We could compare this against actual growth in weight to see if there is more variability in 50th percentile (there should not be much):

comparing raw growth
df_cdc_joined %>%
  ggplot(aes(x = month, y = weight, group = run)) +
  geom_line(alpha = .3, color = col_main[16]) +
  facet_wrap(~condition) +
  labs(title = "raw weight growth in 5th, 50th and 95th percentile") +
  my_theme()

It does not seem like there is more variability in growth in the middle category when we look at .

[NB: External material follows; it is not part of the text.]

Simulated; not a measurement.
{"material": "amorphous Sc₀.₆Y₀.₄O₀.₉₁N₀.₃₉ on GaN", "family": "amorphous insulators on GaN and silicon carbide", "design": {"channel": "GaN", "host": "Sc", "guest": "Y", "share": 0.4, "nitrogen": 0.3}, "what": "one periodic stack of amorphous Sc₀.₆Y₀.₄O₀.₉₁N₀.₃₉ and GaN(0001), with two interfaces", "formula": "Ga120Sc30Y20H18N142O51", "method": "Quenched from the melt with the learned potential PET-MAD, and partly relaxed in r²SCAN with the channel's inner planes held. The barriers use this stack's line-up, HSE06 edges for the channel, and dielectric-dependent PBE0 edges for the vibrating glass. The channel is two mirrored halves, whose backs are capped with hydrogen and face each other across a gap.", "check_against_measurements": {"summary": "Barriers for holes were compared with 18 photoemission values from three groups, mostly of simple oxides on GaN. A change of insulator within one group's values was 0.63 eV off, against 1.03 eV for predicting no change, but among the metal oxides alone it was hardly better than predicting no change. Barriers for electrons failed the same check (1.6 eV off, no better than no change), and oxynitrides, the interface's own dipole and the other properties are unchecked.", "properties": {"barrier for holes": {"bar": "missed, with an error in a change of 0.63 eV, where 0.5 was allowed and predicting no change gives 1.03", "least_change_taken_as_resolved": "0.65 eV"}}, "failed": {"barrier for electrons": "an error in a change of 1.63 eV, against a bar of 0.50 and 1.60 for predicting no change"}}, "known_limit": "Against 12 measured cases on GaN and SiC, ten of this method's conduction edges were within about 0.8 eV, as often high as low. MgO's was about 3 eV too low, and that of an oxide of Al and Ti 1.5 eV too high. So a change in the barrier for electrons between insulators was no better than predicting none.", "caveats": ["By our own rule, a cell is partly crystallised if its cations' strongest Bragg peak is over half a perfect crystal's. Glassy ones have 0.15 to 0.4 of it, and some lie between.", "The hybrid's gaps of these glasses can miss those of real films by about 2 eV either way. Silica's is 9.9 eV against a measured 8.9 (Afanas'ev and Stesmans, 2000), and MgO's barriers on GaN are 2.3 eV for holes and 0.1 for electrons, against a measured 1.2 and 2.8 (Supardan and colleagues, 2019)."], "quench_ps": 13.8, "partly_crystallised": false, "strongest_bragg_peak_of_the_cations": 0.369, "barriers_ev": {"electrons": 1.484, "holes": -0.626}, "r2scan_gap_at_one_k_point_ev": 1.226, "largest_force_left_ev_angstrom": 0.225, "structure_from_learned_potential": {"lattice_angstrom": [[9.567, 5.524, 0.0], [-9.567, 5.524, 0.0], [0.0, 0.0, 47.858]], "sites_fractional": [["Ga", 0.9945, 0.4993, 0.5856], ["Ga", 0.1678, 0.8296, 0.5838], ["Ga", 0.9975, 0.9987, 0.5865], ["Ga", 0.1662, 0.3385, 0.576], ["Ga", 0.3318, 0.6667, 0.5844], ["Ga", 0.3287, 0.1652, 0.589], ["Ga", 0.5051, 0.4986, 0.5872], ["Ga", 0.657, 0.8317, 0.5881], ["Ga", 0.4945, 0.0032, 0.5854], ["Ga", 0.6679, 0.3372, 0.5868], ["Ga", 0.8347, 0.675, 0.5872], ["Ga", 0.8279, 0.1612, 0.5909], ["N", 0.1626, 0.6604, 0.5713], ["N", 0.3287, 0.0029, 0.5721], ["N", 0.1637, 0.1677, 0.5732], ["N", 0.339, 0.501, 0.5717], ["N", 0.4951, 0.8363, 0.5723], ["N", 0.4967, 0.3288, 0.5735], ["N", 0.6656, 0.6693, 0.5731], ["N", 0.8303, 0.999, 0.5744], ["N", 0.669, 0.1696, 0.574], ["N", 0.8308, 0.5052, 0.5732], ["N", 0.0018, 0.8363, 0.5727], ["N", 0.993, 0.3292, 0.5733], ["Ga", 0.1662, 0.6658, 0.5312], ["Ga", 0.3333, 0.0008, 0.5318], ["Ga", 0.1668, 0.1637, 0.5312], ["Ga", 0.3373, 0.5028, 0.5305], ["Ga", 0.5004, 0.8345, 0.5319], ["Ga", 0.4996, 0.3324, 0.5326], ["Ga", 0.667, 0.6676, 0.5325], ["Ga", 0.8324, 1.0, 0.5331], ["Ga", 0.6675, 0.1673, 0.5328], ["Ga", 0.8323, 0.5011, 0.5322], ["Ga", 0.9995, 0.833, 0.5319], ["Ga", 0.9953, 0.332, 0.5312], ["N", 0.0, 0.5, 0.5186], ["N", 0.1667, 0.8333, 0.5186], ["N", 0.0, 0.0, 0.5186], ["N", 0.1667, 0.3333, 0.5186], ["N", 0.3333, 0.6667, 0.5186], ["N", 0.3333, 0.1667, 0.5186], ["N", 0.5, 0.5, 0.5186], ["N", 0.6667, 0.8333, 0.5186], ["N", 0.5, 0.0, 0.5186], ["N", 0.6667, 0.3333, 0.5186], ["N", 0.8333, 0.6667, 0.5186], ["N", 0.8333, 0.1667, 0.5186], ["Ga", 0.0, 0.5, 0.4777], ["Ga", 0.1667, 0.8333, 0.4777], ["Ga", 0.0, 0.0, 0.4777], ["Ga", 0.1667, 0.3333, 0.4777], ["Ga", 0.3333, 0.6667, 0.4777], ["Ga", 0.3333, 0.1667, 0.4777], ["Ga", 0.5, 0.5, 0.4777], ["Ga", 0.6667, 0.8333, 0.4777], ["Ga", 0.5, 0.0, 0.4777], ["Ga", 0.6667, 0.3333, 0.4777], ["Ga", 0.8333, 0.6667, 0.4777], ["Ga", 0.8333, 0.1667, 0.4777], ["N", 0.1667, 0.6667, 0.4644], ["N", 0.3333, 1.0, 0.4644], ["N", 0.1667, 0.1667, 0.4644], ["N", 0.3333, 0.5, 0.4644], ["N", 0.5, 0.8333, 0.4644], ["N", 0.5, 0.3333, 0.4644], ["N", 0.6667, 0.6667, 0.4644], ["N", 0.8333, 1.0, 0.4644], ["N", 0.6667, 0.1667, 0.4644], ["N", 0.8333, 0.5, 0.4644], ["N", 0.0, 0.8333, 0.4644], ["N", 1.0, 0.3333, 0.4644], ["Ga", 0.1667, 0.6667, 0.4235], ["Ga", 0.3333, 1.0, 0.4235], ["Ga", 0.1667, 0.1667, 0.4235], ["Ga", 0.3333, 0.5, 0.4235], ["Ga", 0.5, 0.8333, 0.4235], ["Ga", 0.5, 0.3333, 0.4235], ["Ga", 0.6667, 0.6667, 0.4235], ["Ga", 0.8333, 1.0, 0.4235], ["Ga", 0.6667, 0.1667, 0.4235], ["Ga", 0.8333, 0.5, 0.4235], ["Ga", 0.0, 0.8333, 0.4235], ["Ga", 1.0, 0.3333, 0.4235], ["N", 0.0, 0.5, 0.4101], ["N", 0.1667, 0.8333, 0.4101], ["N", 0.0, 0.0, 0.4101], ["N", 0.1667, 0.3333, 0.4101], ["N", 0.3333, 0.6667, 0.4101], ["N", 0.3333, 0.1667, 0.4101], ["N", 0.5, 0.5, 0.4101], ["N", 0.6667, 0.8333, 0.4101], ["N", 0.5, 0.0, 0.4101], ["N", 0.6667, 0.3333, 0.4101], ["N", 0.8333, 0.6667, 0.4101], ["N", 0.8333, 0.1667, 0.4101], ["Ga", 0.0, 0.5, 0.3692], ["Ga", 0.1667, 0.8333, 0.3692], ["Ga", 0.0, 0.0, 0.3692], ["Ga", 0.1667, 0.3333, 0.3692], ["Ga", 0.3333, 0.6667, 0.3692], ["Ga", 0.3333, 0.1667, 0.3692], ["Ga", 0.5, 0.5, 0.3692], ["Ga", 0.6667, 0.8333, 0.3692], ["Ga", 0.5, 0.0, 0.3692], ["Ga", 0.6667, 0.3333, 0.3692], ["Ga", 0.8333, 0.6667, 0.3692], ["Ga", 0.8333, 0.1667, 0.3692], ["N", 0.1667, 0.6667, 0.3558], ["N", 0.3333, 1.0, 0.3558], ["N", 0.1667, 0.1667, 0.3558], ["N", 0.3333, 0.5, 0.3558], ["N", 0.5, 0.8333, 0.3558], ["N", 0.5, 0.3333, 0.3558], ["N", 0.6667, 0.6667, 0.3558], ["N", 0.8333, 1.0, 0.3558], ["N", 0.6667, 0.1667, 0.3558], ["N", 0.8333, 0.5, 0.3558], ["N", 0.0, 0.8333, 0.3558], ["N", 1.0, 0.3333, 0.3558], ["H", 0.3333, 1.0, 0.3345], ["H", 0.1667, 0.1667, 0.3345], ["H", 0.3333, 0.5, 0.3345], ["H", 0.5, 0.8333, 0.3345], ["H", 0.6667, 0.6667, 0.3345], ["H", 0.6667, 0.1667, 0.3345], ["H", 0.8333, 0.5, 0.3345], ["H", 0.0, 0.8333, 0.3345], ["H", 1.0, 0.3333, 0.3345], ["Ga", 0.9991, 0.4963, 0.9984], ["Ga", 0.1632, 0.8298, 0.0073], ["Ga", 0.9984, 0.9972, 0.0014], ["Ga", 0.1672, 0.3301, 0.0018], ["Ga", 0.3294, 0.66, 0.001], ["Ga", 0.3368, 0.1646, 0.0012], ["Ga", 0.4935, 0.4977, 0.0009], ["Ga", 0.6633, 0.8291, 0.003], ["Ga", 0.4976, 0.9894, 0.9974], ["Ga", 0.6643, 0.334, 0.9942], ["Ga", 0.824, 0.6568, 0.9945], ["Ga", 0.8301, 0.1631, 0.0071], ["N", 0.1624, 0.6618, 0.0136], ["N", 0.3348, 0.9953, 0.0132], ["N", 0.1674, 0.1624, 0.0139], ["N", 0.3277, 0.4961, 0.0152], ["N", 0.4945, 0.8284, 0.0142], ["N", 0.5015, 0.3316, 0.0131], ["N", 0.6666, 0.6628, 0.0135], ["N", 0.8332, 0.9981, 0.015], ["N", 0.6609, 0.1631, 0.011], ["N", 0.8319, 0.4959, 0.011], ["N", 0.9925, 0.8253, 0.0124], ["N", 0.9985, 0.3309, 0.0135], ["Ga", 0.1662, 0.6642, 0.0551], ["Ga", 0.3353, 0.0009, 0.0549], ["Ga", 0.1673, 0.1664, 0.0547], ["Ga", 0.3337, 0.4999, 0.0552], ["Ga", 0.4989, 0.833, 0.0546], ["Ga", 0.5014, 0.334, 0.0538], ["Ga", 0.6673, 0.6653, 0.0541], ["Ga", 0.8333, 0.9988, 0.0559], ["Ga", 0.6636, 0.1672, 0.0539], ["Ga", 0.8324, 0.4995, 0.0525], ["Ga", 0.9963, 0.831, 0.0545], ["Ga", 0.0015, 0.335, 0.0551], ["N", 0.0, 0.5, 0.0676], ["N", 0.1667, 0.8333, 0.0676], ["N", 0.0, 0.0, 0.0676], ["N", 0.1667, 0.3333, 0.0676], ["N", 0.3333, 0.6667, 0.0676], ["N", 0.3333, 0.1667, 0.0676], ["N", 0.5, 0.5, 0.0676], ["N", 0.6667, 0.8333, 0.0676], ["N", 0.5, 0.0, 0.0676], ["N", 0.6667, 0.3333, 0.0676], ["N", 0.8333, 0.6667, 0.0676], ["N", 0.8333, 0.1667, 0.0676], ["Ga", 0.0, 0.5, 0.1085], ["Ga", 0.1667, 0.8333, 0.1085], ["Ga", 0.0, 0.0, 0.1085], ["Ga", 0.1667, 0.3333, 0.1085], ["Ga", 0.3333, 0.6667, 0.1085], ["Ga", 0.3333, 0.1667, 0.1085], ["Ga", 0.5, 0.5, 0.1085], ["Ga", 0.6667, 0.8333, 0.1085], ["Ga", 0.5, 0.0, 0.1085], ["Ga", 0.6667, 0.3333, 0.1085], ["Ga", 0.8333, 0.6667, 0.1085], ["Ga", 0.8333, 0.1667, 0.1085], ["N", 0.1667, 0.6667, 0.1219], ["N", 0.3333, 1.0, 0.1219], ["N", 0.1667, 0.1667, 0.1219], ["N", 0.3333, 0.5, 0.1219], ["N", 0.5, 0.8333, 0.1219], ["N", 0.5, 0.3333, 0.1219], ["N", 0.6667, 0.6667, 0.1219], ["N", 0.8333, 1.0, 0.1219], ["N", 0.6667, 0.1667, 0.1219], ["N", 0.8333, 0.5, 0.1219], ["N", 0.0, 0.8333, 0.1219], ["N", 1.0, 0.3333, 0.1219], ["Ga", 0.1667, 0.6667, 0.1628], ["Ga", 0.3333, 1.0, 0.1628], ["Ga", 0.1667, 0.1667, 0.1628], ["Ga", 0.3333, 0.5, 0.1628], ["Ga", 0.5, 0.8333, 0.1628], ["Ga", 0.5, 0.3333, 0.1628], ["Ga", 0.6667, 0.6667, 0.1628], ["Ga", 0.8333, 1.0, 0.1628], ["Ga", 0.6667, 0.1667, 0.1628], ["Ga", 0.8333, 0.5, 0.1628], ["Ga", 0.0, 0.8333, 0.1628], ["Ga", 1.0, 0.3333, 0.1628], ["N", 0.0, 0.5, 0.1762], ["N", 0.1667, 0.8333, 0.1762], ["N", 0.0, 0.0, 0.1762], ["N", 0.1667, 0.3333, 0.1762], ["N", 0.3333, 0.6667, 0.1762], ["N", 0.3333, 0.1667, 0.1762], ["N", 0.5, 0.5, 0.1762], ["N", 0.6667, 0.8333, 0.1762], ["N", 0.5, 0.0, 0.1762], ["N", 0.6667, 0.3333, 0.1762], ["N", 0.8333, 0.6667, 0.1762], ["N", 0.8333, 0.1667, 0.1762], ["Ga", 0.0, 0.5, 0.2171], ["Ga", 0.1667, 0.8333, 0.2171], ["Ga", 0.0, 0.0, 0.2171], ["Ga", 0.1667, 0.3333, 0.2171], ["Ga", 0.3333, 0.6667, 0.2171], ["Ga", 0.3333, 0.1667, 0.2171], ["Ga", 0.5, 0.5, 0.2171], ["Ga", 0.6667, 0.8333, 0.2171], ["Ga", 0.5, 0.0, 0.2171], ["Ga", 0.6667, 0.3333, 0.2171], ["Ga", 0.8333, 0.6667, 0.2171], ["Ga", 0.8333, 0.1667, 0.2171], ["N", 0.1667, 0.6667, 0.2304], ["N", 0.3333, 1.0, 0.2304], ["N", 0.1667, 0.1667, 0.2304], ["N", 0.3333, 0.5, 0.2304], ["N", 0.5, 0.8333, 0.2304], ["N", 0.5, 0.3333, 0.2304], ["N", 0.6667, 0.6667, 0.2304], ["N", 0.8333, 1.0, 0.2304], ["N", 0.6667, 0.1667, 0.2304], ["N", 0.8333, 0.5, 0.2304], ["N", 0.0, 0.8333, 0.2304], ["N", 1.0, 0.3333, 0.2304], ["H", 0.3333, 1.0, 0.2518], ["H", 0.1667, 0.1667, 0.2518], ["H", 0.3333, 0.5, 0.2518], ["H", 0.5, 0.8333, 0.2518], ["H", 0.6667, 0.6667, 0.2518], ["H", 0.6667, 0.1667, 0.2518], ["H", 0.8333, 0.5, 0.2518], ["H", 0.0, 0.8333, 0.2518], ["H", 1.0, 0.3333, 0.2518], ["N", 0.9572, 0.9225, 0.7264], ["Y", 0.5609, 0.8362, 0.7188], ["Sc", 0.7346, 0.8815, 0.8777], ["Sc", 0.9608, 0.5078, 0.8147], ["O", 0.6651,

some caveats and what is the point

All of the above of course depends not just on the data that we got from cdc but also on our assumed model of growth which is probably pretty simplistic. Can we assume constant random variability across percentiles and in time? I think the first one is easier but I don’t think it would undermine the point a lot if variability in time changed as long as it was the same across all percentiles.

A more important point that is the drive home message is that you can’t forget about the original distribution of raw values when working with percentiles. If in the simulations above we were working with a different distribution then the variability in percentiles would look different. For example for a bimodal distribution we would see the exact opposite from what happens with a normal distribution - the greater variability would be at lowest and highest percentiles.

Maybe if I have the time and some data I will try to make some longitudinal ordinal models (like a Markov model or some multilevel ordinal maybe) to expand on this (something like described by Frank Harrell here).